When I was a kid in Canada (when I still had the common Canadian attitude) I used to bring my grades home, excited, and say "Look Dad! I got above average!" And he would say "That's stupid! Forget about the average, you got B's and C's. You can do better than that. Don't compare yourself to other people, compare yourself to yourself" Sort of an apples and oranges thing. We're all different; some of us have what it takes to become rich; it doesn't matter what your nationality or skin color is.

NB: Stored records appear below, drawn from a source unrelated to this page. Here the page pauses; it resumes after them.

Machine-learning estimates for possibly hypothetical materials (not simulated directly):

| Crystal | Functional | Remark | Density [g/cm³] |
|---|---|---|---|
| amorphous Ga68Hf18Si7B7 (at.%) | ML-r2SCAN | a learned potential made the glass | 8.09 |
| amorphous Se70B30 oxynitride with 26% N | ML-r2SCAN+rVV10 | a learned potential made the glass | 3.82 |
| amorphous Al78Zr12Ta10 (at.%) | ML-r2SCAN | a learned potential made the glass | 5.09 |
| amorphous ZrO2–Al2O3–HfO2 (50.3 mol% ZrO2, 19.8 mol% Al2O3, 29.9 mol% HfO2) | ML-r2SCAN+rVV10 | a learned potential made the glass | 5.99 |
| amorphous Ti68Cu32 (at.%) | ML-r2SCAN | a learned potential made the glass | 5.69 |
| amorphous In2O3–Y2O3 (55 mol% In2O3, 45 mol% Y2O3) | ML-r2SCAN+rVV10 | a learned potential made the glass | 6.07 |
| amorphous S53Si47 oxide | ML-r2SCAN+rVV10 | a learned potential made the glass | 2.58 |
| amorphous ZnO–Lu2O3–TiO2 (74.3 mol% ZnO, 14.3 mol% Lu2O3, 11.4 mol% TiO2) | ML-r2SCAN+rVV10 | a learned potential made the glass | 6.63 |
| amorphous SnO2–ZrO2 (75 mol% SnO2, 25 mol% ZrO2) | ML-r2SCAN+rVV10 | a learned potential made the glass | 6.26 |
| amorphous Zr48Mo37B5N10 (at.%) | ML-r2SCAN | a learned potential made the glass | 7.57 |
| amorphous In2O3–SnO2–P2O5 (44.2 mol% In2O3, 45 mol% SnO2, 10.9 mol% P2O5) | ML-r2SCAN+rVV10 | a learned potential made the glass | 6.18 |
| amorphous Si69P31 oxynitride with 55% N | ML-r2SCAN+rVV10 | a learned potential made the glass | 2.83 |
| amorphous Ta2O5–WO3 (39.9 mol% Ta2O5, 60.1 mol% WO3) | ML-r2SCAN+rVV10 | a learned potential made the glass | 6.37 |
| amorphous Si0.79Ca0.21O0.95N0.56 | ML-r2SCAN+rVV10 | a learned potential made the glass | 2.74 |
| amorphous Ti0.78Ta0.22O0.84N0.84 | ML-r2SCAN+rVV10 | a learned potential made the glass | 5.49 |
| amorphous Ge31Te12S57 (at.%) | ML-r2SCAN+rVV10 | a learned potential made the glass | 3.16 |
| amorphous La48Ga31Nb21 oxide | ML-r2SCAN+rVV10 | a learned potential made the glass | 5.65 |
| amorphous Sn13Ge48Si17S22 (at.%) | ML-r2SCAN+rVV10 | a learned potential made the glass | 4.45 |
| amorphous Te23Cl77 (at.%) | ML-r2SCAN+rVV10 | a learned potential made the glass | 3.63 |
| amorphous Zn57Ge38S5 oxide | ML-r2SCAN+rVV10 | a learned potential made the glass | 4.88 |
| amorphous SiO2–ZnO–MgO (85 mol% SiO2, 9 mol% ZnO, 6 mol% MgO) | ML-r2SCAN+rVV10 | a learned potential made the glass | 2.43 |
| amorphous Al8Ge23Sb31Te38 (at.%) | ML-r2SCAN+rVV10 | a learned potential made the glass | 5.56 |
| amorphous TiO2–GeO2–Nb2O5 (76.7 mol% TiO2, 19.7 mol% GeO2, 3.6 mol% Nb2O5) | ML-r2SCAN+rVV10 | a learned potential made the glass | 4.01 |
| amorphous ZnO–P2O5–B2O3 (72.6 mol% ZnO, 21 mol% P2O5, 6.4 mol% B2O3) | ML-r2SCAN+rVV10 | a learned potential made the glass | 3.95 |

The poor in Western nations have a quality of life that exceeds the quality of life of the middle class 100 years ago. In America poor people have been (certainly not always) upwardly mobile. A free market allows the poor to make something of themselves, even a millionaire or billionaire. In America there is an attitude (that is being killed by big government, public schools and the examples of people like the Kennedies, Clintons, Hiltons, etc.) that anyone who is willing to provide the market with what it wants can become rich. I don't know the Danish view, but I'm proud of the American attitude (what's left of it) and it's why I left Canada (where the view is that expending that much energy must have something wrong with it).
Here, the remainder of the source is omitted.